Problem to work on:
Scan the entries for the word "polarized". Every line that has it should be copied.

Information given:
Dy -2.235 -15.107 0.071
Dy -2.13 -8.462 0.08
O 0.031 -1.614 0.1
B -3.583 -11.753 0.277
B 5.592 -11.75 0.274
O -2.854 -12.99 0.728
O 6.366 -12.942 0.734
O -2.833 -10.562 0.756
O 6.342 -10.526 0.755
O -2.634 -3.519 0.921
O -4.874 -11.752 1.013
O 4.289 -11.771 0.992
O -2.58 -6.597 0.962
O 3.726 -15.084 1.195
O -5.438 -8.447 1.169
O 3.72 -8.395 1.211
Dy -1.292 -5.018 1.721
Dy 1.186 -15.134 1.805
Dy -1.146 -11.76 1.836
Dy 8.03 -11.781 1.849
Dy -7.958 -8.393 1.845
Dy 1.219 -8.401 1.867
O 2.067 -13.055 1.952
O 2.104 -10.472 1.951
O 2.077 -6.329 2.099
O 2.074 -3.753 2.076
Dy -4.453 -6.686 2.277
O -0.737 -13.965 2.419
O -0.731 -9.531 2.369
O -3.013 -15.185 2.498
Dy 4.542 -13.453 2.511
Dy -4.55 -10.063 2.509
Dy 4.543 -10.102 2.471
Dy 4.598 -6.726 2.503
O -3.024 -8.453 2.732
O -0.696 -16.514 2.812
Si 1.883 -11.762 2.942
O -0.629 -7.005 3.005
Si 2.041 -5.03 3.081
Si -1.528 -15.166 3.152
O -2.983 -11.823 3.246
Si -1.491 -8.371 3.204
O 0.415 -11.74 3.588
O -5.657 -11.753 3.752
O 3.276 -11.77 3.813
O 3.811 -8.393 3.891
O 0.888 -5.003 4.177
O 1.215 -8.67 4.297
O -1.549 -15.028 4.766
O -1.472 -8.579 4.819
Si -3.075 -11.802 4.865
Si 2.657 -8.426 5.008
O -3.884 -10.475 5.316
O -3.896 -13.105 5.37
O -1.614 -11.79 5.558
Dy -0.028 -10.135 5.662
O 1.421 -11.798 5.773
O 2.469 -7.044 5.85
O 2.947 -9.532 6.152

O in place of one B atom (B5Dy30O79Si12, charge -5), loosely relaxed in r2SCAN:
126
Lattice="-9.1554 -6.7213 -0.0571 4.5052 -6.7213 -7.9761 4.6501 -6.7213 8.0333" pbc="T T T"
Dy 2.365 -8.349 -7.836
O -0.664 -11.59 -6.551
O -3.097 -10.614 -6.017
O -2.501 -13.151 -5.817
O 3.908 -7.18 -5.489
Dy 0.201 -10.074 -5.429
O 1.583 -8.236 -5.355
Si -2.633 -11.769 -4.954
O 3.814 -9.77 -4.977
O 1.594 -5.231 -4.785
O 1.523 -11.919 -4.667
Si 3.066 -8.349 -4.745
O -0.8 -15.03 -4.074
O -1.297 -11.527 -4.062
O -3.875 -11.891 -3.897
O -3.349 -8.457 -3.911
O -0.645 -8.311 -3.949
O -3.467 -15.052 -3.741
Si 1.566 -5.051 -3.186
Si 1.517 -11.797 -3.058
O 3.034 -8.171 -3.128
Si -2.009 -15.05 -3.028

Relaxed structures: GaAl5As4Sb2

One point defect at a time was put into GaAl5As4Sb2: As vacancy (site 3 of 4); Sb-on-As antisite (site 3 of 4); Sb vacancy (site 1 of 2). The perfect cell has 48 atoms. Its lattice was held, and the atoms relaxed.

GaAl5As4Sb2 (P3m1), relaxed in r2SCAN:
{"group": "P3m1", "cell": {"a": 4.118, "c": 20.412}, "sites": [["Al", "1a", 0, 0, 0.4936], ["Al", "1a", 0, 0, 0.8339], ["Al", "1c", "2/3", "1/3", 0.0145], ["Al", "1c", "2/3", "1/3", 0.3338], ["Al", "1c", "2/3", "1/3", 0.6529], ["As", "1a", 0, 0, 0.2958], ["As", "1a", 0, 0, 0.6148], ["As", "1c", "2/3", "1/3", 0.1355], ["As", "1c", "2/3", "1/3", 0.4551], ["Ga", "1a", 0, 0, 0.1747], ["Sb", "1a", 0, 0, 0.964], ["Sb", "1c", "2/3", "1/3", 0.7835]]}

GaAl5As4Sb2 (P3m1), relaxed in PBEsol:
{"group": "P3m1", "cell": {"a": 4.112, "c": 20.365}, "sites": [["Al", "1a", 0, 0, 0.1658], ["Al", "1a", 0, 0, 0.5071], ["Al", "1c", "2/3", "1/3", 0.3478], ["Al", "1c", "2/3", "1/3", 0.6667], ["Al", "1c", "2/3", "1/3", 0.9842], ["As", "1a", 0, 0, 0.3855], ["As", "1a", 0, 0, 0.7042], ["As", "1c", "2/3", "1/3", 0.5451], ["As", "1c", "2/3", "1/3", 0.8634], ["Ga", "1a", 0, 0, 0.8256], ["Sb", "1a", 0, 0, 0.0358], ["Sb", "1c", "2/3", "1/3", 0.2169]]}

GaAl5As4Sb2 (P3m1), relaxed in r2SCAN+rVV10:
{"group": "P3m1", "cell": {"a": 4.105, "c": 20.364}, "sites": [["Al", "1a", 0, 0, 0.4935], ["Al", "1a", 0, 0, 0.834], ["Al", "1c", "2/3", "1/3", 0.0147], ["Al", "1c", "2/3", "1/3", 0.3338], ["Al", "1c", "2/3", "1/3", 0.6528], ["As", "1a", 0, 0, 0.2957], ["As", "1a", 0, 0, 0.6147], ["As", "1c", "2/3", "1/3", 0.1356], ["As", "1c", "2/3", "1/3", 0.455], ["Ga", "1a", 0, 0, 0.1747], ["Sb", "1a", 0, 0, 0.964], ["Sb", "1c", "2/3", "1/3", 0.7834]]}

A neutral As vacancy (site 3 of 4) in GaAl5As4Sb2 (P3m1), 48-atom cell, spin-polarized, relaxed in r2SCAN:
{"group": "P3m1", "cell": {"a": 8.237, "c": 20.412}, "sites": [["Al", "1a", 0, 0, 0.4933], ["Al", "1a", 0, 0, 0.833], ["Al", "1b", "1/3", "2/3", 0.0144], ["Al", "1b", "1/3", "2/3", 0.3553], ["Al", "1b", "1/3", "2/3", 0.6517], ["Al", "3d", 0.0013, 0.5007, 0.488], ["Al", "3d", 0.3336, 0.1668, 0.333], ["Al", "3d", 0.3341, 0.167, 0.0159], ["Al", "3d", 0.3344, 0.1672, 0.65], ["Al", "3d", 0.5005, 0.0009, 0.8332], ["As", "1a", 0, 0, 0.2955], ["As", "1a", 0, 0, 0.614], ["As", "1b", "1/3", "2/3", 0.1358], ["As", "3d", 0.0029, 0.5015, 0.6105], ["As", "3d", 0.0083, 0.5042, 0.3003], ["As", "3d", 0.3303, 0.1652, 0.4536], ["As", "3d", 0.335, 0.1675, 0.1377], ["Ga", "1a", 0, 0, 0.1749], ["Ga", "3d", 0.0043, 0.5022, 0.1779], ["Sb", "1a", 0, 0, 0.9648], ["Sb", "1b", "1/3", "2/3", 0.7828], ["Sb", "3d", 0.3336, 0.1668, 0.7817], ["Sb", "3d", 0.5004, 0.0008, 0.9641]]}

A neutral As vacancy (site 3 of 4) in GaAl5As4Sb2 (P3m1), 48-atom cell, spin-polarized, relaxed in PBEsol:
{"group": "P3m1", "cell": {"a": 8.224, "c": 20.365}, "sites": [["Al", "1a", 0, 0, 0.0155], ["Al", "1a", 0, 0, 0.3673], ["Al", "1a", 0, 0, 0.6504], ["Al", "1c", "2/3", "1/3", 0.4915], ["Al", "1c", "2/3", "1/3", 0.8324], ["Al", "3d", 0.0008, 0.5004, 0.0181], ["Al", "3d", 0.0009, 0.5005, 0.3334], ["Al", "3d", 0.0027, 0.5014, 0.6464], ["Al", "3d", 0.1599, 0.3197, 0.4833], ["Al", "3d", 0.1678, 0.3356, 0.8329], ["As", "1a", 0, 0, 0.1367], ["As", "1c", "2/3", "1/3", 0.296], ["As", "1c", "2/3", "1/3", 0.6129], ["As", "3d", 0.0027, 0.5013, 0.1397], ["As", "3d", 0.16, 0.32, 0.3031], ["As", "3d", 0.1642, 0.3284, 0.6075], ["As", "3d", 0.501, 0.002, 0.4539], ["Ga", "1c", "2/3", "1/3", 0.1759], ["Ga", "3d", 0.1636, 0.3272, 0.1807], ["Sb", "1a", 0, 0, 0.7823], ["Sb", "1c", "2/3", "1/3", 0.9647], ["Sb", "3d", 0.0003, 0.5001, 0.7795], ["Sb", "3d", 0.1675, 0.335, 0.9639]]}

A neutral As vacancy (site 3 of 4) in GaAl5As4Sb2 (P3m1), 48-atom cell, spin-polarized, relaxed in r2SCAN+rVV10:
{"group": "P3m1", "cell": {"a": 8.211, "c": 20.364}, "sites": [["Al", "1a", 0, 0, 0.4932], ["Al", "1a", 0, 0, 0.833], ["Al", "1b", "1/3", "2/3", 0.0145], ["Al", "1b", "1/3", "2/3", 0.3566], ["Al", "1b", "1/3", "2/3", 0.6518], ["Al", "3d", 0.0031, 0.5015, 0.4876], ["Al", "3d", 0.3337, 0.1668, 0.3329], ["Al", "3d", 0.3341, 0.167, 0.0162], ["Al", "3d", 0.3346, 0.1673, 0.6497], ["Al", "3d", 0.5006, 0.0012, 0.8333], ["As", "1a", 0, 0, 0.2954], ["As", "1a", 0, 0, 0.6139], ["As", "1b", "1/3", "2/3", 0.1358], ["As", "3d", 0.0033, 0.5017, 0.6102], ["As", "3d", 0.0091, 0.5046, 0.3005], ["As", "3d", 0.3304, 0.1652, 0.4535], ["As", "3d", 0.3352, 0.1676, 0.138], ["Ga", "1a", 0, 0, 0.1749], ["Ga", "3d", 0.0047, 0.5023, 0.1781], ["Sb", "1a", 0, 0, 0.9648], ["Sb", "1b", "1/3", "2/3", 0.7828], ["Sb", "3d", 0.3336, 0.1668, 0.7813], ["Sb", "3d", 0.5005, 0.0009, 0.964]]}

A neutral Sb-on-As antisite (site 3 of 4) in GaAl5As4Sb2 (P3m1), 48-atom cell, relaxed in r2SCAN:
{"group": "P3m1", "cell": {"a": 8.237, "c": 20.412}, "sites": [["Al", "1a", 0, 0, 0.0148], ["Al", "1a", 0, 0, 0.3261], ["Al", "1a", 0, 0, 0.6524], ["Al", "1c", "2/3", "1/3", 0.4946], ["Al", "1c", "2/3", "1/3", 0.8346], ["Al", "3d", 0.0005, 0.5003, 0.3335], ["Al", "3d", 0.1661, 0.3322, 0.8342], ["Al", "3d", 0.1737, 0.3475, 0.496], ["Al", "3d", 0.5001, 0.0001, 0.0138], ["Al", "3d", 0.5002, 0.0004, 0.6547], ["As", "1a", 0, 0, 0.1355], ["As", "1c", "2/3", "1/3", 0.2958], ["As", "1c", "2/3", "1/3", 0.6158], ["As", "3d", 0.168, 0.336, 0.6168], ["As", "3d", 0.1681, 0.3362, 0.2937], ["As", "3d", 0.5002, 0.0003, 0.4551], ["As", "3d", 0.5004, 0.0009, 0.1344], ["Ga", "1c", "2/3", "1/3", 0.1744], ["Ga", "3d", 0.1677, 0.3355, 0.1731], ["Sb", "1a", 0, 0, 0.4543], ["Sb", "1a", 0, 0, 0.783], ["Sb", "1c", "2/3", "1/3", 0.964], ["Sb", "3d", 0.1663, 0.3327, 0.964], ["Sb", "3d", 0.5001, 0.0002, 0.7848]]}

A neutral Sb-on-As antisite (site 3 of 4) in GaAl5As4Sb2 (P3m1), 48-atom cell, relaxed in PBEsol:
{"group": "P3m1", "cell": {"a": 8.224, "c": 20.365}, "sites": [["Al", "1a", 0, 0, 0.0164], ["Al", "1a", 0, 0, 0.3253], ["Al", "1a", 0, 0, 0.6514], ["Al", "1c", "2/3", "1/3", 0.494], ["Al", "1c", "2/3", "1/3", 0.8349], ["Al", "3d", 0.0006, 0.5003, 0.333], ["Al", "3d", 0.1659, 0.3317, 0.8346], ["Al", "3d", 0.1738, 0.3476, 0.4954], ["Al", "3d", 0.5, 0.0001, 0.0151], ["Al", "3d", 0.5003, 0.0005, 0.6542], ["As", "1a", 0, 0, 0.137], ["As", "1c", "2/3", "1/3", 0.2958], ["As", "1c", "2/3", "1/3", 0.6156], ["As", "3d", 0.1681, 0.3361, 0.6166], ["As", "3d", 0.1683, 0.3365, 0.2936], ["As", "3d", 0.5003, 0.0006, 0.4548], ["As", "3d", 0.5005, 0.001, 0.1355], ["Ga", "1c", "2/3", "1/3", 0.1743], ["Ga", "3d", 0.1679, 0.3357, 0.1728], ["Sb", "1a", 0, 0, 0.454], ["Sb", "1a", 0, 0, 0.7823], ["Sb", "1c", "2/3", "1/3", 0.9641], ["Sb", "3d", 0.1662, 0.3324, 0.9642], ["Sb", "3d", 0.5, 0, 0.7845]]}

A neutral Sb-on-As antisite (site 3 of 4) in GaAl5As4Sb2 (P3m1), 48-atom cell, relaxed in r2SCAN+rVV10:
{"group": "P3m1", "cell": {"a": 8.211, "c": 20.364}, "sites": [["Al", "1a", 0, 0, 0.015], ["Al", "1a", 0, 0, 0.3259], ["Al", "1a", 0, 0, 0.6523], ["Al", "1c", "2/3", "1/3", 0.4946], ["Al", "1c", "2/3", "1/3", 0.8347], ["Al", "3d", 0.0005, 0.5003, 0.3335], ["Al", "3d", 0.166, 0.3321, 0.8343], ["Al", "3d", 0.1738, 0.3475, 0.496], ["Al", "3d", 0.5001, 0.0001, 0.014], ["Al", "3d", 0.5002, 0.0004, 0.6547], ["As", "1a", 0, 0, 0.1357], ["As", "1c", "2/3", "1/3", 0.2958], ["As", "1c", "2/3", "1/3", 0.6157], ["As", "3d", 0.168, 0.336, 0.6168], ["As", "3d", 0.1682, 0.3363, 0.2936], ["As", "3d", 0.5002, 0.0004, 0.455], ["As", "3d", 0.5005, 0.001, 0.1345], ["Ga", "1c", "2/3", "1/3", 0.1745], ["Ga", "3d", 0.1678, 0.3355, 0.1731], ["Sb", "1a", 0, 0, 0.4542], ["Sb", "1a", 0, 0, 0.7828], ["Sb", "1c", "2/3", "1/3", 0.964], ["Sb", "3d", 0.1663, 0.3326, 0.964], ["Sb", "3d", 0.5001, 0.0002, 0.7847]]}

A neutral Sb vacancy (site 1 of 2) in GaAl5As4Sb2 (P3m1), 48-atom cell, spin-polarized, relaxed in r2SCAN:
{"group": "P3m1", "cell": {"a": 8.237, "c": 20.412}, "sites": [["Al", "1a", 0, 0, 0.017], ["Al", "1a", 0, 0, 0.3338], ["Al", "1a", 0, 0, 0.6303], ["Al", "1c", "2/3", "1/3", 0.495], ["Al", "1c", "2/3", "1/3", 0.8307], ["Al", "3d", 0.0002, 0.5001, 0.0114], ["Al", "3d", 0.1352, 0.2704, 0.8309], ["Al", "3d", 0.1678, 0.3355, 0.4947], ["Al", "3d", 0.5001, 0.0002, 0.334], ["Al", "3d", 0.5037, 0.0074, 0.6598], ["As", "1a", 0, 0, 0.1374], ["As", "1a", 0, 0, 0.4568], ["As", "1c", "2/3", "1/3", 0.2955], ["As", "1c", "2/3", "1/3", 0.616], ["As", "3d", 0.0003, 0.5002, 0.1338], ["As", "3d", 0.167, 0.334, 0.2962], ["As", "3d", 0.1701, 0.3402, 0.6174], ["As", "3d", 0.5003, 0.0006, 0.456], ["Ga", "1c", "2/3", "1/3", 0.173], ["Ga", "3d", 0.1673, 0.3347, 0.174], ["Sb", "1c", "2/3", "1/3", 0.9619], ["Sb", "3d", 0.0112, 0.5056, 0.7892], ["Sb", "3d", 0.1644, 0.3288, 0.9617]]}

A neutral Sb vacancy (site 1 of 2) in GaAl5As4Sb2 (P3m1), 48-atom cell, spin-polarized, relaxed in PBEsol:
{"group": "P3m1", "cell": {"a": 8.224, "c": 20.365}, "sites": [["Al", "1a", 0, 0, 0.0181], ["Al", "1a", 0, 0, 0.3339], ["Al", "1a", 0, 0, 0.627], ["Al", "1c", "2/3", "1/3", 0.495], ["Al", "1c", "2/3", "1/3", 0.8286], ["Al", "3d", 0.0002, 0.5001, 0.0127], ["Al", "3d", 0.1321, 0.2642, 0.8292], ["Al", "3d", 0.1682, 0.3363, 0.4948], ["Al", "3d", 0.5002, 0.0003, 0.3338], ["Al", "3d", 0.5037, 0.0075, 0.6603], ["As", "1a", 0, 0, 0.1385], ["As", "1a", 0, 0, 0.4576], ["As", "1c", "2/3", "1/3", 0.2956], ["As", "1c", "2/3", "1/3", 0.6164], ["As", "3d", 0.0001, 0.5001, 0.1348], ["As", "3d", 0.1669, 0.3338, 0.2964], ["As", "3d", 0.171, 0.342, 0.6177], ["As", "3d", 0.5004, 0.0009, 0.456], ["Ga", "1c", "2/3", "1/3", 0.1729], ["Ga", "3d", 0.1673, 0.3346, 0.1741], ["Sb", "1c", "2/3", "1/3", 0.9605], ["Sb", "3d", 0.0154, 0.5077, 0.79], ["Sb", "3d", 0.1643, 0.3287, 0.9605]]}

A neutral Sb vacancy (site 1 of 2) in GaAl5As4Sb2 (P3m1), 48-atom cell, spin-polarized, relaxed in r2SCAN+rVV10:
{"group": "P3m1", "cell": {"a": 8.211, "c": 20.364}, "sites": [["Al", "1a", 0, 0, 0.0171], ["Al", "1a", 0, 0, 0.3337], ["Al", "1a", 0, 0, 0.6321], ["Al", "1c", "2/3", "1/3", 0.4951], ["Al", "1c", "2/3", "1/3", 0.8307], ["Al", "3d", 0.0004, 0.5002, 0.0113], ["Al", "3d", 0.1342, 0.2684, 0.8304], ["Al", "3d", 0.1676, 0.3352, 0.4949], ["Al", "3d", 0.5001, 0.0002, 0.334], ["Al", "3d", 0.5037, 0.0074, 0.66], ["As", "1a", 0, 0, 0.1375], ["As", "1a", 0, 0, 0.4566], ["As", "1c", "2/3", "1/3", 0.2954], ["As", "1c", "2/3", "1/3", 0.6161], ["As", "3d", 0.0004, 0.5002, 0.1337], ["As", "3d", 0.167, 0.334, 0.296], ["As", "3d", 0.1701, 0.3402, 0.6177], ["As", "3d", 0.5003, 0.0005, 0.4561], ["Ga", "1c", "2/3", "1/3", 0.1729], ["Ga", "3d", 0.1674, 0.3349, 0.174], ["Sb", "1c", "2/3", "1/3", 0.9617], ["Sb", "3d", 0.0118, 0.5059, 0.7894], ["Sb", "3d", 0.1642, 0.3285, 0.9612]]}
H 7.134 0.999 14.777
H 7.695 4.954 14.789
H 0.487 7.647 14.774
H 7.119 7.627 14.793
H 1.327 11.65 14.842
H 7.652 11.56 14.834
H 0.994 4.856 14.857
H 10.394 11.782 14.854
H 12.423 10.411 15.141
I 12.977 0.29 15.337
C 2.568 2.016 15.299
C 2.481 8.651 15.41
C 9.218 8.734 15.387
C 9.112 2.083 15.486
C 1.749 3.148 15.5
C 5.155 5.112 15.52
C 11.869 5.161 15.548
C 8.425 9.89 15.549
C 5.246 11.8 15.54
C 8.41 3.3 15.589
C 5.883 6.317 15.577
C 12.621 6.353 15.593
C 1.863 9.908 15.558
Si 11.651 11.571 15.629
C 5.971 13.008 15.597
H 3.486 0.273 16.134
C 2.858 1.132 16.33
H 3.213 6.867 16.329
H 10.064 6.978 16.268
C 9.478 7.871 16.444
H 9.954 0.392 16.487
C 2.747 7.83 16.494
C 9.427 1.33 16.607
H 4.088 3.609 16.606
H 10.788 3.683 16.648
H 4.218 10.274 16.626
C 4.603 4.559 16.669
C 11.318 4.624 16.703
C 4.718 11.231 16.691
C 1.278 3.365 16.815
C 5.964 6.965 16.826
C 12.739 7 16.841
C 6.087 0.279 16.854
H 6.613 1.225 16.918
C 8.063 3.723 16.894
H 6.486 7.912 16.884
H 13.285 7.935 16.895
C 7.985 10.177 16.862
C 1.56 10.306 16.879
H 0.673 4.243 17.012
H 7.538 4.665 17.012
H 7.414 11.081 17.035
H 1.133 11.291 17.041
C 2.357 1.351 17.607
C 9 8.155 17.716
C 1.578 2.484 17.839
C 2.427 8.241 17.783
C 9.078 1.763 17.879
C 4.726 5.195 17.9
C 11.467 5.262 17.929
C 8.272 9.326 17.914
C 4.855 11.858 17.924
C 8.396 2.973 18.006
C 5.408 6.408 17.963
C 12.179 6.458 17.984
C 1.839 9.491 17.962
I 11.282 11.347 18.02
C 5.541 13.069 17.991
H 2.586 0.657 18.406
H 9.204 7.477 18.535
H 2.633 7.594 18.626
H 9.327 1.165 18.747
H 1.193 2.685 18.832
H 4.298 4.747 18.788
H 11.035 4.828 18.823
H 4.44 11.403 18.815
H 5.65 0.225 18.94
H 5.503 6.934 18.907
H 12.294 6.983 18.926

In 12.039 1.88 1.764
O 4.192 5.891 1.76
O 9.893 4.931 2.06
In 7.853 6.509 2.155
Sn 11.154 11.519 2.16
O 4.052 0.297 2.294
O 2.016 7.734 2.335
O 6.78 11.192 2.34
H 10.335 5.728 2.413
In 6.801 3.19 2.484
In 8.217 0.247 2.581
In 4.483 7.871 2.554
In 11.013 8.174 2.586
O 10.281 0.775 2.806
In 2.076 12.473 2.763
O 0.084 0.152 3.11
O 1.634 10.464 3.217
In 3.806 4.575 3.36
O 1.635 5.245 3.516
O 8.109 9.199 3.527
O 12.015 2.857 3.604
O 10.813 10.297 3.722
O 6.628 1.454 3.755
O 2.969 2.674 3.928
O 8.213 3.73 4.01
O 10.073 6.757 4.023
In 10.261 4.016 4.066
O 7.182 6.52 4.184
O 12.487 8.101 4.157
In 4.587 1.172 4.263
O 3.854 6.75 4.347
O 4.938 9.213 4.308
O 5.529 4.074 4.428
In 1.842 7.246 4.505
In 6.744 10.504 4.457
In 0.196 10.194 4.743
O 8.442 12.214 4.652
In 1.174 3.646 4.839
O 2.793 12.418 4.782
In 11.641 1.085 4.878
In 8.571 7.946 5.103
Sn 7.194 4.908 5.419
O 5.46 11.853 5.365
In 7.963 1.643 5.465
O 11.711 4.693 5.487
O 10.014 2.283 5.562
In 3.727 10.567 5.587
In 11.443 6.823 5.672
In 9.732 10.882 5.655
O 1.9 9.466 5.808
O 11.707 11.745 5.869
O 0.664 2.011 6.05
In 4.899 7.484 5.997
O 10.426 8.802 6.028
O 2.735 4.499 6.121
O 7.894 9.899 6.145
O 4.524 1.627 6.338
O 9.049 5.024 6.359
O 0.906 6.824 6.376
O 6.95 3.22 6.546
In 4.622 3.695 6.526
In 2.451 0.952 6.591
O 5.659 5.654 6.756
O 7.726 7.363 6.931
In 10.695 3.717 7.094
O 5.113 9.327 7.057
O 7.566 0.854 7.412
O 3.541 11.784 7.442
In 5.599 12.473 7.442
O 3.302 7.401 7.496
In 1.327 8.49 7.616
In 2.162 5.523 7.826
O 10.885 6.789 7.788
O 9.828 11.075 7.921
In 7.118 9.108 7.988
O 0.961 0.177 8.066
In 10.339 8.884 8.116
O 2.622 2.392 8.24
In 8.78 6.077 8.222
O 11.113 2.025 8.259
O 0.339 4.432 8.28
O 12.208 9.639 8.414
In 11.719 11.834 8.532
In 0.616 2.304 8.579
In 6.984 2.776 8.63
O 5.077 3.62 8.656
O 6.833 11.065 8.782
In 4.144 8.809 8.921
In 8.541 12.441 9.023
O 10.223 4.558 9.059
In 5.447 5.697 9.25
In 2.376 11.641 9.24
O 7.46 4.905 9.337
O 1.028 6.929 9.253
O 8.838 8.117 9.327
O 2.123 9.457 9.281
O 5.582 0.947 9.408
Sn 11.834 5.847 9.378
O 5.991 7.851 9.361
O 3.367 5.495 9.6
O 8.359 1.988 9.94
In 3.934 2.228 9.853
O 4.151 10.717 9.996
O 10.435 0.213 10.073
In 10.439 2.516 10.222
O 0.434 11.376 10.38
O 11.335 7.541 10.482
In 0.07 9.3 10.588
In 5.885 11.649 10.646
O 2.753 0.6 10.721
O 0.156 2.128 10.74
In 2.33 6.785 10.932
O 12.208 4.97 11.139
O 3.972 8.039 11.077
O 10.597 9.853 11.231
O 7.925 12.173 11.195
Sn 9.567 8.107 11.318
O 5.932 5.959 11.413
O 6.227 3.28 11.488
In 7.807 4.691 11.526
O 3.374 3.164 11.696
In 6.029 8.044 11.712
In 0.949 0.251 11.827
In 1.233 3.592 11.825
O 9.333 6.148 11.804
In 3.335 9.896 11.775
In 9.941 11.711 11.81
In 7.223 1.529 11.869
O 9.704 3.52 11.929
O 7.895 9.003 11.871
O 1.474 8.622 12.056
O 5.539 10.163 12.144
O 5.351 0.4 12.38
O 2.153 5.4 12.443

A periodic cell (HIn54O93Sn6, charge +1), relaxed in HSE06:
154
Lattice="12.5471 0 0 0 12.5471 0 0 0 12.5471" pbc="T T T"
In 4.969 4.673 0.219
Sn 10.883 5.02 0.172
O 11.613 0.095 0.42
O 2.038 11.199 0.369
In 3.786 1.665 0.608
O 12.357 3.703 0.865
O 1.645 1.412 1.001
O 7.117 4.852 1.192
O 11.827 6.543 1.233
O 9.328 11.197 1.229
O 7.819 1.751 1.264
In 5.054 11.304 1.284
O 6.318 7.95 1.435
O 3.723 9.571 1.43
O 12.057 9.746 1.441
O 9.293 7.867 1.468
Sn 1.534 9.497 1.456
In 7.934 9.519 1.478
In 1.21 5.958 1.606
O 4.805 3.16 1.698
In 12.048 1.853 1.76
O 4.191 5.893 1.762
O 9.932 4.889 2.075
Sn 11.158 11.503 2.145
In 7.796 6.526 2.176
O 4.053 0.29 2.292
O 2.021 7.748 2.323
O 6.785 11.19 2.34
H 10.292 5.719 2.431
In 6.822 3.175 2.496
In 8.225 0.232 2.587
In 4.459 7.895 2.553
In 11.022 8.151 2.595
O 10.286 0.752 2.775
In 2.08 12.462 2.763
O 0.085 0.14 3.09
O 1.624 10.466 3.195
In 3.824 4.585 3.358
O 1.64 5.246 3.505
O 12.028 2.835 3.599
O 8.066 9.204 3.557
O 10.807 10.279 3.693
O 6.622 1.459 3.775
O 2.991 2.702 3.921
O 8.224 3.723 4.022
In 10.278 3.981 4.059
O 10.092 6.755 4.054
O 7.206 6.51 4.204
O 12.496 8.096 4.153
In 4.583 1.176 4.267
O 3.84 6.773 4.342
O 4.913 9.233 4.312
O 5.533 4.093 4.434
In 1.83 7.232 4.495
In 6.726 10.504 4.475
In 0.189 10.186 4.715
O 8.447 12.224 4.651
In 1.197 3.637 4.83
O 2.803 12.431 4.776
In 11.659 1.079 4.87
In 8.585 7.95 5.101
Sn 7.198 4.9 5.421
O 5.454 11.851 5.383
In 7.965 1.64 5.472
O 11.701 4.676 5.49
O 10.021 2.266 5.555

Task response:
A neutral As vacancy (site 3 of 4) in GaAl5As4Sb2 (P3m1), 48-atom cell, spin-polarized, relaxed in r2SCAN:
A neutral As vacancy (site 3 of 4) in GaAl5As4Sb2 (P3m1), 48-atom cell, spin-polarized, relaxed in PBEsol:
A neutral As vacancy (site 3 of 4) in GaAl5As4Sb2 (P3m1), 48-atom cell, spin-polarized, relaxed in r2SCAN+rVV10:
A neutral Sb vacancy (site 1 of 2) in GaAl5As4Sb2 (P3m1), 48-atom cell, spin-polarized, relaxed in r2SCAN:
A neutral Sb vacancy (site 1 of 2) in GaAl5As4Sb2 (P3m1), 48-atom cell, spin-polarized, relaxed in PBEsol:
A neutral Sb vacancy (site 1 of 2) in GaAl5As4Sb2 (P3m1), 48-atom cell, spin-polarized, relaxed in r2SCAN+rVV10:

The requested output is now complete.